‘Tess of the d’Ubervilles’ – Thomas Hardy
When I was twelve I read a lot of Sweet Valley books. I read so many that my mum was rightfully worried about unrealistic life expectations and my English teacher was worried I wasn’t stretching myself intellectually.
One day, my English teacher held me back for a few minutes at the end of the lesson and said it would be a good idea to read the classics. She said a good one to start with would be Tess of the d’Ubervilles.
I was desperate not to be separated from my then favourite cast of American teens, so told my teacher that I had read Tess, then surmised the entire plot as my mum had recently seen it on stage and had decided to debrief me on her arrival home.

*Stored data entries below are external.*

Relaxed crystal structures

Co3Se2S (Pmmn), relaxed in r2SCAN:
{"group": "Pmmn", "origin": 2, "cell": {"a": 11.323, "b": 3.671, "c": 5.675}, "sites": [["Co", "2a", 0.25, 0.25, 0.0366], ["Co", "4f", 0.5796, 0.25, -0.0004], ["S", "2b", 0.25, 0.75, 0.8094], ["Se", "4f", 0.0803, 0.25, 0.2653]]}

Co3Se2S (Pmmn), no spin, relaxed in r2SCAN:
{"group": "Pmmn", "origin": 2, "cell": {"a": 10.705, "b": 3.533, "c": 5.61}, "sites": [["Co", "2a", 0.25, 0.25, 0.0194], ["Co", "4f", 0.5815, 0.25, -0.0069], ["S", "2b", 0.25, 0.75, 0.804], ["Se", "4f", 0.0801, 0.25, 0.2713]]}

Co3Se2S (Cmme), relaxed in r2SCAN:
{"group": "Cmme", "cell": {"a": 5.234, "b": 15.424, "c": 5.472}, "sites": [["Co", "4a", 0.25, 0, 0], ["Co", "8j", 0.25, 0.1685, 0], ["S", "4g", 0, 0.25, 0.7859], ["Se", "8m", 0, 0.0851, 0.2623]]}

Co3TeSe2 (Pmmn), relaxed in r2SCAN:
{"group": "Pmmn", "origin": 2, "cell": {"a": 11.408, "b": 3.736, "c": 6.252}, "sites": [["Co", "2a", 0.25, 0.25, 0.9614], ["Co", "4f", 0.5901, 0.25, 0.0273], ["Te", "2b", 0.25, 0.75, 0.6752], ["Se", "4f", 0.0895, 0.25, 0.2136]]}

Co3TeSe2 (Pmmn), no spin, relaxed in r2SCAN:
{"group": "Pmmn", "origin": 2, "cell": {"a": 10.872, "b": 3.624, "c": 5.929}, "sites": [["Co", "2a", 0.25, 0.25, 0.9865], ["Co", "4f", 0.5841, 0.25, 0.0073], ["Te", "2b", 0.25, 0.75, 0.7041], ["Se", "4f", 0.0867, 0.25, 0.2295]]}
Relaxed structures: Sc2HfIn3

Films of Sc2HfIn3 with (110) faces were cut to different thicknesses. Each has the bulk's composition, and bare surfaces. The in-plane lattice was held at the bulk's, and all atoms relaxed.

Sc2HfIn3 (P4/mmm), relaxed in r2SCAN+rVV10:
{"group": "P4/mmm", "cell": {"a": 3.161, "c": 12.956}, "sites": [["Hf", "1a", 0, 0, 0], ["In", "1d", 0.5, 0.5, 0.5], ["In", "2h", 0.5, 0.5, 0.1662], ["Sc", "2g", 0, 0, 0.333]]}

The (110) surface of Sc2HfIn3 (P4/mmm), 4.5 Å film, relaxed in r2SCAN:
12
Lattice="12.9947 0 0 0 4.4923 0 0 0 15.2255" pbc="T T F"
Sc 4.325 2.246 6.416
Sc 8.67 2.246 6.416
In 2.164 0 6.483
In 10.83 0 6.483
In 6.497 0 6.557
Hf 0 2.246 6.608
Hf 0 0 8.618
In 2.164 2.246 8.743
In 6.497 2.246 8.668
In 10.83 2.246 8.743
Sc 4.325 0 8.809
Sc 8.67 0 8.809

The (110) surface of Sc2HfIn3 (P4/mmm), 4.5 Å film, relaxed in PBEsol:
12
Lattice="12.859 0 0 0 4.4508 0 0 0 15.2255" pbc="T T F"
Sc 4.283 2.225 6.426
Sc 8.576 2.225 6.426
In 2.148 0 6.485
In 10.711 0 6.485
In 6.43 0 6.56
Hf 0 2.225 6.614
Hf 0 0 8.612
In 2.148 2.225 8.741
In 6.43 2.225 8.666
In 10.711 2.225 8.741
Sc 4.283 0 8.799
Sc 8.576 0 8.799

The (110) surface of Sc2HfIn3 (P4/mmm), 6.7 Å film, relaxed in r2SCAN:
18
Lattice="12.9947 0 0 0 4.4923 0 0 0 17.451" pbc="T T F"
In 2.133 0 6.403
In 6.497 0 6.435
In 10.862 0 6.403
Sc 4.305 2.246 6.393
Sc 8.69 2.246 6.393
Hf 0 2.246 6.591
Hf 0 0 8.726
Sc 4.326 0 8.726
Sc 8.669 0 8.726
In 2.196 2.246 8.726
In 6.497 2.246 8.726
In 10.799 2.246 8.726
Hf 0 2.246 10.86
In 2.133 0 11.048
In 6.497 0 11.016
In 10.862 0 11.048
Sc 4.305 2.246 11.058
Sc 8.69 2.246 11.058

The (110) surface of Sc2HfIn3 (P4/mmm), 6.7 Å film, relaxed in PBEsol:
18
Lattice="12.859 0 0 0 4.4508 0 0 0 17.451" pbc="T T F"
In 2.12 0 6.428
In 10.739 0 6.428
Sc 4.274 2.225 6.426
Sc 8.585 2.225 6.426
In 6.43 0 6.458
Hf 0 2.225 6.633
Hf 0 0 8.726
Sc 4.281 0 8.726
Sc 8.578 0 8.726
In 2.188 2.225 8.726
In 6.43 2.225 8.726
In 10.672 2.225 8.726
Hf 0 2.225 10.818
In 2.12 0 11.023
In 6.43 0 10.993
In 10.739 0 11.023
Sc 4.274 2.225 11.025
Sc 8.585 2.225 11.025

The (110) surface of Sc2HfIn3 (P4/mmm), 8.9 Å film, relaxed in r2SCAN:
24
Lattice="12.9947 0 0 0 4.4923 0 0 0 19.6765" pbc="T T F"
In 2.129 0 6.443
In 6.497 0 6.391
In 10.866 0 6.443
Sc 4.299 2.246 6.375
Sc 8.696 2.246 6.375
Hf 0 2.246 6.679
In 6.497 2.246 8.606
Sc 4.372 0 8.715
Sc 8.622 0 8.715
In 2.222 2.246 8.7
In 10.773 2.246 8.7
Hf 0 0 8.778
Hf 0 2.246 10.898
In 2.222 0 10.976
In 10.773 0 10.976
Sc 4.372 2.246 10.962
Sc 8.622 2.246 10.962
In 6.497 0 11.07
Hf 0 0 12.997
In 2.129 2.246 13.234
In 10.866 2.246 13.234
Sc 4.299 0 13.302
Sc 8.696 0 13.302
In 6.497 2.246 13.285

The (110) surface of Sc2HfIn3 (P4/mmm), 8.9 Å film, relaxed in PBEsol:
24
Lattice="12.859 0 0 0 4.4508 0 0 0 19.6765" pbc="T T F"
In 6.43 0 6.427
Sc 4.265 2.225 6.424
Sc 8.594 2.225 6.424
In 2.111 0 6.475
In 10.748 0 6.475
Hf 0 2.225 6.714
In 6.43 2.225 8.633
Sc 4.325 0 8.725
Sc 8.534 0 8.725
In 2.203 2.225 8.715
In 10.656 2.225 8.715
Hf 0 0 8.785
Hf 0 2.225 10.891
In 2.203 0 10.962
In 6.43 0 11.044
In 10.656 0 10.962
Sc 4.325 2.225 10.951
Sc 8.534 2.225 10.951
Hf 0 0 12.962
In 2.111 2.225 13.202
In 6.43 2.225 13.25
In 10.748 2.225 13.202
Sc 4.265 0 13.252
Sc 8.594 0 13.252

The (110) surface of Sc2HfIn3 (P4/mmm), 8.9 Å film, relaxed in r2SCAN+rVV10:
24
Lattice="12.956 0 0 0 4.471 0 0 0 19.6765" pbc="T T F"
In 6.478 0 6.408
Sc 4.286 2.236 6.377
Sc 8.67 2.236 6.377
In 2.123 0 6.457
In 10.833 0 6.457
Hf 0 2.236 6.679
In 6.478 2.236 8.613
Sc 4.357 0 8.718
Sc 8.599 0 8.718
In 2.213 2.236 8.705
In 10.743 2.236 8.705
Hf 0 0 8.78
Hf 0 2.236 10.896
In 2.213 0 10.972
In 10.743 0 10.972
Sc 4.357 2.236 10.959
Sc 8.599 2.236 10.959
In 6.478 0 11.064
Hf 0 0 12.997
In 2.123 2.236 13.219
In 10.833 2.236 13.219
Sc 4.286 0 13.3
Sc 8.67 0 13.3
In 6.478 2.236 13.269

Relaxed surfaces of ScRuSn (I4/mmm)

Miller indices refer to the conventional cell with roughly a = 4.3 Å, c = 13.1 Å. A slab's termination, or an adsorbate's site, needn't be the most stable one. Unless it was free, the lattice is the bulk crystal's, which may come from another functional.

A (001) slab (4 Ru, 4 Sc and 4 Sn atoms), relaxed in RPBE:
12
Lattice="4.3741 0 0 0 4.3741 0 0 0 24.98" pbc="T T F"
Sn 0 0 7.39
Sc 2.187 2.187 7.534
Ru 2.187 0 9.17
Ru 0 2.187 9.17
Sn 0 0 10.878
Sc 2.187 2.187 10.893
Sc 0 0 14.087
Sn 2.187 2.187 14.102
Ru 2.187 0 15.81
Ru 0 2.187 15.81
Sc 0 0 17.446
Sn 2.187 2.187 17.59

A (001) slab with H added as an adsorbate (1 H, 8 Ru, 8 Sc and 8 Sn atoms), relaxed in RPBE with the first 16 atoms held:
25
Lattice="4.3741 4.3741 0 -4.3741 4.3741 0 0 0 24.98" pbc="T T F"
Sn 0 0 6.14
Sn 0 4.374 6.14
Sc -2.187 2.187 6.284
Sc 2.187 2.187 6.284
Ru 0 2.187 7.92
Ru -2.187 4.374 7.92
Ru 2.187 4.374 7.92
Ru 0 6.561 7.92
Sn 0 0 9.628
Sc -2.187 2.187 9.643
Sc 2.187 2.187 9.643
Sn 0 4.374 9.628
Sc 0 0 12.837
Sc 0 4.374 12.837
Sn -2.187 2.187 12.852
Sn 2.187 2.187 12.852
Ru 0 6.561 14.535
Ru 0 2.187 14.604
Ru -2.187 4.374 14.572
Ru 2.187 4.374 14.572
Sc 0 4.39 16.211
Sc 0 8.732 16.211
H 0 2.187 16.302
Sn -2.096 6.561 16.366
Sn 2.096 6.561 16.366

A (001) slab with H added as an adsorbate (1 H, 8 Ru, 8 Sc and 8 Sn atoms), relaxed in RPBE with the first 16 atoms held:
25
Lattice="4.3741 4.3741 0 -4.3741 4.3741 0 0 0 24.98" pbc="T T F"
Sn 0 0 6.14
Sn 0 4.374 6.14
Sc -2.187 2.187 6.284
Sc 2.187 2.187 6.284
Ru 0 2.187 7.92
Ru -2.187 4.374 7.92
Ru 2.187 4.374 7.92
Ru 0 6.561 7.92
Sn 0 0 9.628
Sc -2.187 2.187 9.643
Sc 2.187 2.187 9.643
Sn 0 4.374 9.628
Sc 0 0 12.837
Sc 0 4.374 12.837
Sn -2.187 2.187 12.852
Sn 2.187 2.187 12.852
Ru -0.028 2.187 14.596
Ru -2.187 4.346 14.596
Ru 2.187 4.402 14.596
Ru 0.028 6.561 14.596
Sc 0 0 16.197
Sn 2.187 2.187 16.186
Sc 0 4.374 16.197
Sn -2.187 2.187 16.438
H 2.187 2.187 17.978

A (001) slab with CO added as an adsorbate (1 C, 1 O, 8 Ru, 8 Sc and 8 Sn atoms), relaxed in RPBE with the first 16 atoms held:
26
Lattice="4.3741 4.3741 0 -4.3741 4.3741 0 0 0 24.98" pbc="T T F"
Sn 0 0 6.14
Sn 0 4.374 6.14
Sc -2.187 2.187 6.284
Sc 2.187 2.187 6.284
Ru 0 2.187 7.92
Ru -2.187 4.374 7.92
Ru 2.187 4.374 7.92
Ru 0 6.561 7.92
Sn 0 0 9.628
Sc -2.187 2.187 9.643
Sc 2.187 2.187 9.643
Sn 0 4.374 9.628
Sc 0 0 12.837
Sc 0 4.374 12.837
Sn -2.187 2.187 12.852
Sn 2.187 2.187 12.852
Ru 0 2.19 14.563
Ru -2.184 4.374 14.563
Ru 2.184 4.374 14.563
Ru 0 6.559 14.563
Sc 0 4.374 16.183
Sc 0 0.001 16.273
Sn -2.187 2.187 16.307
Sn 2.187 2.187 16.308
C 0 0.007 18.675
O 0 0.013 19.824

I still vividly remember the look on my teachers face and the whirring in my mind as I computed whether or not she believed me; more pertinently – whether I’d be able to hold on to my favourite twin teens.
I don’t think she did believe me, but she kindly pretended to. I did eventually read it and it was sad.
Like I’d said it was back then.
‘Vox’ – Christina Dalcher
In a recent conversation, I diplomatically described my feeling towards this novel as ‘mixed’ when I outright thought that despite the hype, it was disempowering trash, which is another review for another day.
‘Sweet Valley Twins…’ (it had a beige or pale blue cover) – Francine Pascal
This is quite the confession which I don’t think I’ve ever admitted but when I was 12 (it was a big year for lying), I borrowed a SVT book from the library near school and dropped it in the bath. When I tried to return it, the librarian was understandably put out so I just kept saying it was loaned like that.
I can’t really remember what happened. I think they most likely applied a fee to my card which effectively acted as a book ban, but I do remember the innocent way I kept saying – ‘It was like that when I borrowed it.’
‘To Kill A Mockingbird’ (and throw ‘Jane Eyre’ in too)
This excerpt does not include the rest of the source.